“Faith is a living, bold trust in God’s grace,
so certain of God’s favour that it would risk death a thousand times trusting
in it. Such confidence and knowledge of God’s grace makes you happy, joyful and
bold in your relationship to God and all creatures.”
—Martin Luther (1483–1546)
Faith and works, according to
Martin Luther, a pillar of the Reformation, are so implicit of the true
believer’s modus operandi that they cannot but love. This is a radical concept.
This faith can only be lived, not discussed or written about (please forgive me for writing
about it) or pondered... it has to find traction within the lives of real
people and real situations.
Faith must give itself away. It
throws itself into the life of living so as to avidly perceive needs and it
fulfils them. While others are busy standing around and talking, wanting to
make themselves look good, faith has already plunged into the situational mix
and has discerned what is necessary. It does it.
This picture of Faith is the image
Martin Luther describes in his introduction to Paul’s letter to the Romans.
Faith and works, thus, are indivisible in the manner that faith cannot be faith
without works.
Faith operates by love, full of
hope, and love is always action-oriented. Any time we love by giving ourselves
away graciously we are working in faith.
The Coherence of Faith and Works
Works can occur without faith but
faith cannot occur without works.

* * * * *

● **Task objective**
Using the passage on faith and works, answer these questions.
1. How many times would faith risk death trusting in God's favour, according to the opening quotation?
2. In whose introduction to Paul's letter to the Romans is this picture of Faith described?
3. What can occur without faith, according to the last sentence?

● **Data listing**
* * * * *

Simulation summary

amorphous oxide of Ga and Zn in the atomic ratio 1:1, O atom (bonded to 1 Ga and 3 Zn; 3.28 Å from the defect) at an O vacancy (charge 0; the missing O was bonded to 1 Ga and 2 Zn; nearest metals Ga at 1.4 Å, Zn at 1.6 Å, Zn at 2.2 Å, Ga at 3.1 Å and Ga at 3.5 Å); r2SCAN (remark: not checked against measurements; a learned potential made the glass; with the core hole its sign may differ); O 1s binding energy shift without final-state effects, relative to the O average in the defect-free film -0.04 eV; initial-state O 1s core-level shift (CLS) from the same atom's binding energy in the pristine structure -0.06 eV
amorphous 5:1:6 indium-gallium-zinc oxide, O atom (bonded to 1 In and 3 Zn; 3.43 Å from the defect) at interstitial H (charge +1; as a hydroxyl; nearest metals Zn at 2.4 Å, Zn at 2.5 Å, In at 2.5 Å, Zn at 2.5 Å and Ga at 2.6 Å); r2SCAN (remark: not checked against measurements; a learned potential made the glass; without the cell's charged background, about 0.2 eV higher per unit of positive charge; with the core hole its sign may differ); O 1s binding energy shift without final-state effects, relative to the O average in the defect-free film 0.49 eV; initial-state O 1s core-level shift (CLS) from the same atom's binding energy in the pristine structure 0.23 eV
amorphous 1:3:6 indium-gallium-zinc oxide, O atom (bonded to 2 Ga and 1 Zn; 3.93 Å from the defect) at interstitial H (charge +1; as a hydroxyl; nearest metals Zn at 2.4 Å, Zn at 2.5 Å, Zn at 2.5 Å, Zn at 2.6 Å and Ga at 2.8 Å); r2SCAN (remark: not checked against measurements; a learned potential made the glass; without the cell's charged background, about 0.2 eV higher per unit of positive charge; with the core hole its sign may differ); O 1s binding energy shift without final-state effects, relative to the O average in the defect-free film 0.06 eV; initial-state O 1s core-level shift (CLS) from the same atom's binding energy in the pristine structure 0.02 eV
amorphous In-Ga-Zn oxide (In:Ga:Zn = 1:1:2), O atom (bonded to 1 In, 1 Ga and 1 Zn; to 1 In, 1 Ga and 2 Zn without the defect; 3.14 Å from the defect) at interstitial H (charge +1; as a hydroxyl; nearest metals Zn at 2.2 Å, Zn at 2.5 Å, Zn at 2.5 Å, In at 2.7 Å and Zn at 3.1 Å); r2SCAN (remark: not checked against measurements; a learned potential made the glass; without the cell's charged background, about 0.2 eV higher per unit of positive charge; with the core hole its sign may differ); O 1s binding energy shift without final-state effects, relative to the O average in the defect-free film -0.64 eV; initial-state O 1s core-level shift (CLS) from the same atom's binding energy in the pristine structure -0.07 eV
InGaZnO$_{4}$ in a low-density amorphous state at 5.24 g/cm³, O atom (bonded to 1 In, 1 Ga and 1 Zn; 2.86 Å from the defect) at an O vacancy holding one H (charge -1; as H on metal; the missing O was bonded to 2 In and 1 Zn; nearest metals In at 1.6 Å, In at 1.8 Å, Zn at 2.2 Å, Zn at 2.6 Å and In at 3.4 Å); r2SCAN (remark: not checked against measurements; a learned potential made the glass; metals trap two of the electrons, and in HSE06 such forms are almost never as stable as charge +1; without the cell's charged background, about 0.2 eV higher per unit of positive charge; with the core hole its sign may differ); O 1s binding energy shift without final-state effects, relative to the O average in the defect-free film -0.31 eV; initial-state O 1s core-level shift (CLS) from the same atom's binding energy in the pristine structure -0.03 eV
am-In$_{2}$O$_{3}$, O atom (bonded to 3 In; to 4 In without the defect; 1.56 Å from the defect) at interstitial H (charge -1; as a hydroxyl; nearest metals In at 2.4 Å, In at 2.5 Å, In at 2.6 Å, In at 2.8 Å and In at 3.1 Å); r2SCAN (remark: not checked against measurements; a learned potential made the glass; the structure isn't a minimum in HSE06; metals trap two of the electrons, and in HSE06 such forms are almost never as stable as charge +1; includes a lasting rearrangement of the glass; without the cell's charged background, about 0.2 eV higher per unit of positive charge; with the core hole its sign may differ); O 1s binding energy shift without final-state effects, relative to the O average in the defect-free film 0.03 eV; initial-state O 1s core-level shift (CLS) from the same atom's binding energy in the pristine structure 0.07 eV
Calculated properties

[GAM] AlFe2GaRh2Ti2 in P-4m2, neutral titanium antisite on the iron site, 32-atom supercell, elemental reference states (remark: doubtful: it includes the strain energy of another functional's geometry): E_form = 1.01 eV
[r2SCAN+SOC] AsLa4Te3 in R-3m, neutral lanthanum vacancy defect (next to 3 As and 3 Te), 32-atom supercell, elemental reference states (remark: doubtful: it includes the strain energy of another functional's geometry): E_form = 3.10 eV
[MACE-MPA-0 (machine-learned potential)] CN4TiW4 in Amm2, neutral nitrogen vacancy defect (site 4 of 4), 50-atom supercell, elemental reference states: E_form = 2.90 eV
[N12] CaRhZn in C2/m, neutral calcium vacancy defect, 36-atom supercell, elemental reference states (remark: doubtful: it includes the strain energy of another functional's geometry): E_form = 1.93 eV
[MACE-MPA-0 (machine-learned potential)] IrNbNi4 in F-43m, neutral nickel antisite on the iridium site, 24-atom supercell, elemental reference states: E_form = 0.65 eV
[r²SCAN] AsGa3In2Sb4 in Imm2, neutral indium antisite on the antimony site (site 3 of 4), 30-atom supercell, elemental reference states: E_form = 1.52 eV
[r2SCAN+SOC] C7HfNb2Ta4 in C2/m, neutral tantalum antisite on the niobium site, 28-atom supercell, elemental reference states (remark: doubtful: it includes the strain energy of another functional's geometry): E_form = -0.08 eV
[HSE06] Ni4P2Yb in P42/mnm, neutral phosphorus vacancy defect, 28-atom supercell, elemental reference states (remark: doubtful: it includes the strain energy of another functional's geometry): E_form = 3.10 eV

Calculated properties

[ωB97X-D3(BJ)] gaseous InH(OH), name: hydrido(hydroxo)indium: In partial atomic charge (Hirshfeld) = 0.43 e, Hirshfeld charge of the monatomic H ligand on the In center = -0.12 e, total Hirshfeld charge on the hydroxido ligand = -0.31 e, integrated spin density on the In atom (Hirshfeld partitioning) = 0.70, Hirshfeld atomic spin population of the lone hydrogen atom on the central indium = 0.18, Hirshfeld ρ_s(OH ligand) = 0.12
[r2SCAN+rVV10] polar orthorhombic (Pca21) HfO2 with Y on 18.8% of the cation sites and compensating vacancies on 4.69% of the O sites, stress-free, one quasi-random Hf26Y6O61 cell (remark: the polar phase is strongly distorted): ⟨ε^S⟩, static relative permittivity = 24.3, static dielectric constant along the long a axis at fixed strain = 20.6, constant-strain static dielectric constant, b-axis component = 23.3, static dielectric constant along the polar c axis at fixed strain = 29.1
[r²SCAN] copper dialuminide (I4/mcm), suspended (110)-oriented film, 0.57 nm in thickness,, ordered nitrogen adsorption at 4.9 atoms/nm² on the upper face of a slab of 5 atomic planes, each side ending in Al initially 1.35 Å from the Al plane beneath (remark: not checked against measurements): energy of adsorption per nitrogen atom from 1/2 N2, negative when bound, neglecting zero-point vibrations = -0.96 eV
[LAK on r2SCAN geometries] a-InGaZnO4 (cooling rate 3 K/ps), Ga atom (with a share of the trapped electrons; neighbours O at 1.84, 1.90 and 1.99 Å; nearest metal In at 2.53 Å; 2.38 Å from the defect) at interstitial H (charge -1; as a hydroxyl; nearest metals Ga at 2.4 Å, Ga at 2.4 Å, Zn at 2.5 Å, In at 3.1 Å and In at 3.2 Å) (remark: such values missed their lab check; a learned potential made the glass; metals trap two of the electrons, and in HSE06 such forms are almost never as stable as charge +1; includes a lasting rearrangement of the glass): quadrupole interaction constant C_Q of the ⁷¹Ga nucleus = -29.9 MHz, electric-field-gradient (EFG) asymmetry η = 0.65
[r2SCAN + Boltzmann transport] single C atom adsorbed on the bcc W(100) surface in each periodic cell, in-plane cell area 161 Å² (remark: this method missed its lab check; the bare face reconstructs in this cell): fraction of drift momentum lost in surface scattering, 1 - p (0 if specular) = 0.660, Δρ·d per surface, thick-film limit = 12.85 μΩ cm nm, per-defect diffuse scattering cross section = 37.4 Å², rise in ρd above the clean-surface value, normalised to one defect per nm² = 7.28 μΩ cm nm
[scalar-relativistic r2SCAN] S + As system (two neutral atoms in free space), lowest electronic state found, relative to the separated-atom limit (remark: not checked against measurements): interaction energy ΔE_int at 0.5 Å = 1051.7 eV, interaction energy ΔE_int at 0.6 Å = 580.5 eV, interaction energy ΔE_int at 0.7 Å = 334.8 eV, interaction energy ΔE_int at 0.8 Å = 206.4 eV, interaction energy ΔE_int at 0.9 Å = 133.3 eV, interaction energy ΔE_int at 1 Å = 87.68 eV
[HSE06 on r2SCAN geometries] In-Ga-Zn oxide (amorphous, 1:2:1 metal atomic ratio), O atom (bonded to 2 Ga and 1 Zn at 1.85 to 1.96 Å), defect-free, melt-quenched sample 3 (remark: such values missed their lab check; a learned potential made the glass): NQCC C_Q for ¹⁷O = 6.28 MHz
[HISS] near-interfacial V_O defect containing 2 added H atoms, a-Al2O3 on a-InGaZnO4, 1.6 Å from interface 2 on the amorphous InGaZnO4 side (remark: one site in one model; one charge is only metastable; the passivant doesn't stay bonded at the defect; the same calculation in HSE06 missed its lab check): ε(+2/+1) − E_VBM, a-InGaZnO4 = 5.23 eV
[rev-vdW-DF2//r2SCAN+rVV10] α-cristobalite SiO2(101) with 4.9 single silanols per nm², reaction O-SiH2(NEt2)* + H → O-SiH(NEt2)* + H2 (hydrogen abstraction by a radical; following O-H* + SiH2(NEt2)2 → O-SiH2(NEt2)* + HNEt2; the grafted Si is bonded to one O of the surface), 1.63 nm² cell (remark: not checked against measurements; no saddle was found): maximum uphill energy along the full pathway through desorption, from any state to any later one = 0.05 eV
[B2GP-PLYP-D3(BJ)//ωB97X-D3(BJ)] I⁻ + SiHF⁺ ion-pair channel of gas-phase SiHFI under electron impact (remark: not checked against measurements): minimum energy thermochemically required for the reaction at 0 K = 8.36 eV
[transition-state theory on PBE0-D3(BJ)] the gas-phase reaction SiH3(NEt2) + H2O → SiH2(NEt2)(OH) + H2 (remark: not checked against measurements; the barrier from the reactants' complex may be much higher): log10 of the effective first-order rate constant in s⁻¹ for 100 Pa of coreactant at 200 °C = -11.3, log10 of the effective first-order rate constant in s⁻¹ for 100 Pa of coreactant at 300 °C = -9.0, log10 of the effective first-order rate constant in s⁻¹ for 100 Pa of coreactant at 400 °C = -7.4
[LAK on r2SCAN geometries] amorphous Ga-Zn mixed oxide with a molar Ga-to-Zn ratio of 1:1, O atom (bonded to 2 Ga and 1 Zn; 3.58 Å from the defect) at interstitial H (charge -1; as a hydroxyl; nearest metals Zn at 2.3 Å, Ga at 2.3 Å, Ga at 2.5 Å, Ga at 3.2 Å and Zn at 3.3 Å) (remark: such values missed their lab check; a learned potential made the glass; it may ionize in a larger cell; metals trap two of the electrons, and in HSE06 such forms are almost never as stable as charge +1; includes a lasting rearrangement of the glass): NQCC C_Q for ¹⁷O = 3.26 MHz
[r2SCAN+rVV10] Ru(0001) surface with a monolayer of hydrogen adsorbed at fcc hollow sites, surface Ru atom (bonded to 3 H and 9 Ru, and to Zr of the adsorbate; level with the adsorbate-free surface's top heavy atom) beside intact adsorbed Zr(NMe2)4, adsorbate coverage of 0.99 per nm² (remark: partly dissociated, with a bond stretched by over 18%; a bond of the surface opens): min. Ru-H bond distance = 1.87 Å, longest Ru–H bond length = 1.97 Å, shortest Ru-Ru bond distance = 2.64 Å, Ru-Ru bond length (max) = 2.72 Å, Ru–Zr bond length to the adsorbate = 3.47 Å
[PBE0-D3(BJ)] gas-phase reaction Ir(Me-amd)(chd) + NH3 → Ir(NH2)(chd) + HMe-amd, Me-amd: N,N'-dimethylacetamidinato, chd: 1,3-cyclohexadiene (remark: not checked against measurements; the saddle lies below the separated products; the reactants first form a complex; the barrier from the reactants' complex may be much higher): single-step enthalpy barrier at 298 K from separated reactants = -20.4 kJ mol⁻¹, S(TS) − ΣS(separated reactants) at 298 K and 1 bar, one step = -174 J/(mol K)
[transition-state theory on r2SCAN+rVV10] amorphous HfO2 surface with an OH density of 6.7 nm⁻², reaction Hf(NMe2)4 → HfC8H24N4(H)* (in which the surface's O-H bond parts, with what it took from the surface in brackets; Hf(NMe2)4 = tetrakis(dimethylamido)hafnium) at a full inhibitor layer of trimethoxy(propyl)silane (bound by Si(nPr)(OMe)3 + H* → SiC5H13O2* + CH4O; 2.5 per nm²), 1.19 nm² slab cell, gas phase at 10 Pa (remark: not checked against measurements; an unconfirmed saddle; one patch of a glass that a learned potential made; the product can fall back, so it assumes a further step that takes 1 s; with estimated vibrations): log10 of net reaction events per site per second at 150 °C, disregarding competing reactions = -21.9, log10 of net reaction events per site per second at 250 °C, disregarding competing reactions = -21.7, log10 of net reaction events per site per second at 350 °C, disregarding competing reactions = -21.6
[RPBE + Boltzmann transport with electron-phonon scattering] CrB-type calcium monosilicide (Cmcm), with b the longest axis and c the shortest (remark: the same calculation in r2SCAN missed its lab check): phonon-limited electrical resistivity along a at 295 K = 39.6 μΩ·cm, electron-phonon resistivity at 295 K along [010] = 63.4 μΩ·cm, c-axis phonon-limited resistivity at 295 K = 23.6 μΩ·cm, phonon-limited resistivity 3/Tr(σ) at 295 K = 36.0 μΩ·cm, carrier mean free path of the electrons at 295 K, as the ρλ product over the electron-phonon resistivity = 7.45 nm
[ωB97X-D3(BJ)] gaseous TiCp2Me⁻, triplet, anion of: bis(cyclopentadienyl)(methyl)titanium: shortest Ti–C bond length (central atom to ligand) = 2.273 Å, maximum Ti–C distance (central atom to ligand) = 2.435 Å, ∠(C–Ti–Cp)_min = 108 degrees, maximum C–Ti–Cp angle = 110 degrees, cyclopentadienyl–titanium–cyclopentadienyl angle = 142 degrees
[a collision-limit estimate on CCSD(T)//PBE0-D3(BJ)] gas-phase reaction WO2(NEtMe)2 → WO2(NEtMe) + NEtMe (remark: not checked against measurements): log10 of an upper bound on the high-pressure rate constant in s⁻¹ at 200 °C = -20.2, log10 of an upper bound on the high-pressure rate constant in s⁻¹ at 300 °C = -13.1, log10 of an upper bound on the high-pressure rate constant in s⁻¹ at 400 °C = -8.2
[GGA-PBEsol] carbon (Fd-3m), substitutional Al atom, net charge: +1, number of unpaired electrons: 2 (remark: rough, as its spin state depends on the k-points): on-site spring constant k_min of aluminum in the most compliant direction = 29.2 eV/Å², intermediate principal on-site spring constant k_mid of aluminum = 29.2 eV/Å², on-site force constant of Al along the stiffest direction = 40.4 eV/Å²
[r2SCAN+rVV10] Cl-covered Si(001)-2×1, reaction H2(g) + Cl* → H* + HCl(g) (exchange with a surface group; the two bonds swap partners) at a surface Si atom, 2.36 nm² cell (remark: not checked against measurements): E_a from the adsorbed state = 1.99 eV, E_TS relative to separated reactants = 1.96 eV, reverse reaction barrier relative to the adsorbed product state = 1.32 eV
[r²SCAN] sinoite (disilicon dinitride oxide), Fe-for-Si substitution: number of unpaired electrons (q = 0) = 4, number of unpaired electrons (q = -1) = 5, number of unpaired electrons (q = -2) = 4, local magnetic moment on the Fe atom in charge state 0, within its PAW sphere = 3.27 Bohr magnetons, local magnetic moment on the Fe atom in charge state -1, within its PAW sphere = 3.95 Bohr magnetons, local magnetic moment on the Fe atom in charge state -2, within its PAW sphere = 3.46 Bohr magnetons
[LAK on r2SCAN geometries] amorphous In-Ga-Zn oxide (In:Ga:Zn = 1:1:2), In atom (neighbours O at 2.08, 2.11 and 2.15 Å; nearest metal Zn at 2.70 Å; 2.45 Å from the defect) with the most spin in its sphere at an O vacancy holding one H (charge 0; as H on metal; the missing O was bonded to 1 In, 1 Ga and 2 Zn; nearest metals Ga at 1.8 Å, Zn at 2.3 Å, In at 2.5 Å, Zn at 2.5 Å and Ga at 3.4 Å) (remark: not checked against measurements; a learned potential made the glass; the isotropic part lacks core polarization; this form is never the stable one in HSE06): a_iso(¹¹⁵In) = 5637 MHz, ¹¹⁵In hyperfine interaction along the principal axis of weakest coupling = 5532 MHz, principal hyperfine parameter A_ii of ¹¹⁵In (second largest in magnitude) = 5539 MHz, ¹¹⁵In A-tensor principal value (largest by absolute value) = 5842 MHz
[DD-RSH-CAM] hexagonal La2O3 (P-3m1), interstitial Ta (remark: a lower state may be missing; spin-orbit coupling matters here, and is left out; less sure for a partly filled d or f shell; r2SCAN misplaces the host's 4f levels; an unsure finite-size correction; the host's gap may be too wide; this method missed its lab check): (3+/5+) thermodynamic transition level above the valence band edge = 4.06 eV, (3+/5+) thermodynamic transition level below the conduction band edge = 2.22 eV
[LAK with a full core hole on r2SCAN geometries] In-Ga-Zn oxide (amorphous, 10:1:1 metal atomic ratio), O atom (neighbours In at 2.06 Å (which has 5 O), In at 2.08 Å (6 O), In at 2.13 Å (5 O)), quenched structure 1, no defects, broadening of 1 eV, energy axis shifted so the ZnO peak matches experiment (remark: such values missed their lab check; a learned potential made the glass): O K-edge absorption onset at a cross section of 0.25 Mb = 531.45 eV, O K-edge XAS centroid (528–548 eV) = 538.60 eV, energy of the 1st of 3 peaks in the oxygen K-edge X-ray absorption spectrum = 533.3 eV, O K-edge XAS peak position (peak 2 of 3) = 538.5 eV, E_peak (O K-edge absorption, peak 3 of 3) = 544.0 eV
[r²SCAN] alpha-aluminum oxide, Si-for-Al substitution paired with a Ge-for-Al substitution, q = -2 (remark: such values missed their lab check): initial-state O 1s core-level binding-energy shift relative to the perfect crystal, averaged over 3 atoms 1.8 Å from the defect center = -0.17 eV, initial-state O 1s core-level binding-energy shift relative to the perfect crystal, averaged over 3 atoms 2.5 Å from the defect center = -0.82 eV, initial-state O 1s core-level binding-energy shift relative to the perfect crystal, averaged over 3 atoms 3.4 Å from the defect center = -2.15 eV, initial-state O 1s core-level binding-energy shift relative to the perfect crystal, averaged over 3 atoms 4.1 Å from the defect center = -0.61 eV
[r2SCAN+rVV10] lutetium-doped wurtzite AlN (25% of cation sites), zero pressure, one Al36Lu12N48 SQS (remark: this method missed its lab check): electromechanical coupling coefficient k_t² = 13.2 %
[LAK on r2SCAN geometries] In-Ga-Zn oxide (amorphous, 5:1:6 metal atomic ratio), Zn atom (bonded to 4 O; 2.42 Å from the defect) at interstitial H (charge -1; as H on metal; nearest metals In at 1.9 Å, Zn at 1.9 Å, Zn at 2.4 Å, In at 2.5 Å and Ga at 3.2 Å) (remark: such values missed their lab check; a learned potential made the glass; usually not the lowest form at this charge): ⁶⁷Zn quadrupole coupling constant (C_Q) = 11.5 MHz
[r2SCAN+rVV10] short-circuited Pt(111)/wurtzite Al0.67Sc0.33N(0001)/Pt(111) capacitor, 8 cation planes thick, ordered alloy with zigzag chains of the rarer cation, fcc Pt strained to fit the film, abrupt single-domain model, with 1/3 H added for each outermost cation at its top interface, polarized away from the top interface, planes counted from the interface that the polarization points away from (remark: not checked against measurements): DOS at the Fermi level in cation layer 1 = 0.017 per eV per cation, DOS at the Fermi level in cation layer 2 = 0.0025 per eV per cation, DOS at the Fermi level in cation layer 3 = 0.00027 per eV per cation, DOS at the Fermi level in cation layer 4 = 8e-05 per eV per cation, DOS at the Fermi level in cation layer 5 = 0.00030 per eV per cation, DOS at the Fermi level in cation layer 6 = 0.00072 per eV per cation
[HSE06-D3//r2SCAN+rVV10] SiMe3(NMe2) adsorbed on Si0.5Ge0.5(100)-(2×1), with one Cl on each dimer atom, associative (non-dissociative) adsorption at 0.82 nm⁻² (remark: not checked against measurements; one random arrangement of the alloy): adsorption energy, negative when adsorption is favourable = -0.51 eV
[ωB97M-V without VV10//ωB97X-D3(BJ)] gaseous AsFCl2, name: dichlorofluoroarsine: dipole moment μ = 1.98 D
[DD-RSH-CAM] zinc-blende ZnSe, Zr-for-Zn substitution: ZPL (h⁺ capture at q = +1) = 1.59 eV, relaxation energy for hole capture in charge state +1 = 0.35 eV, ⟨ħω⟩ (h⁺ capture, initial q = +1) = 26 meV, HR factor S, lower limit (h⁺ capture, charge state +1) = 13.3, classical hole capture barrier (q = +1) = 1.13 eV, PL band maximum ħω_max for radiative capture of a VBM hole in charge state +1 = 1.25 eV
[r²SCAN] amorphous In-Ga-Zn oxide (In:Ga:Zn = 1:1:4), Zn atom (bonded to 4 O; 3.97 Å from the defect) at interstitial H (charge -1; as a hydroxyl; nearest metals In at 2.5 Å, Zn at 2.7 Å, Zn at 2.7 Å, Zn at 2.7 Å and Zn at 2.7 Å) (remark: not checked against measurements; a learned potential made the glass; metals trap two of the electrons, and in HSE06 such forms are almost never as stable as charge +1; includes a lasting rearrangement of the glass; without the cell's charged background, about 0.2 eV higher per unit of positive charge; with the core hole its sign may differ): initial-state Zn 1s core-level shift (CLS) from the mean Zn binding energy in the defect-free film = -0.09 eV, ΔE_B(Zn 1s, initial state) with respect to the same site in the defect-free cell = 0.30 eV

* * * * *

● **Answer for the task**
1. A thousand times.
2. Martin Luther's.
3. Works.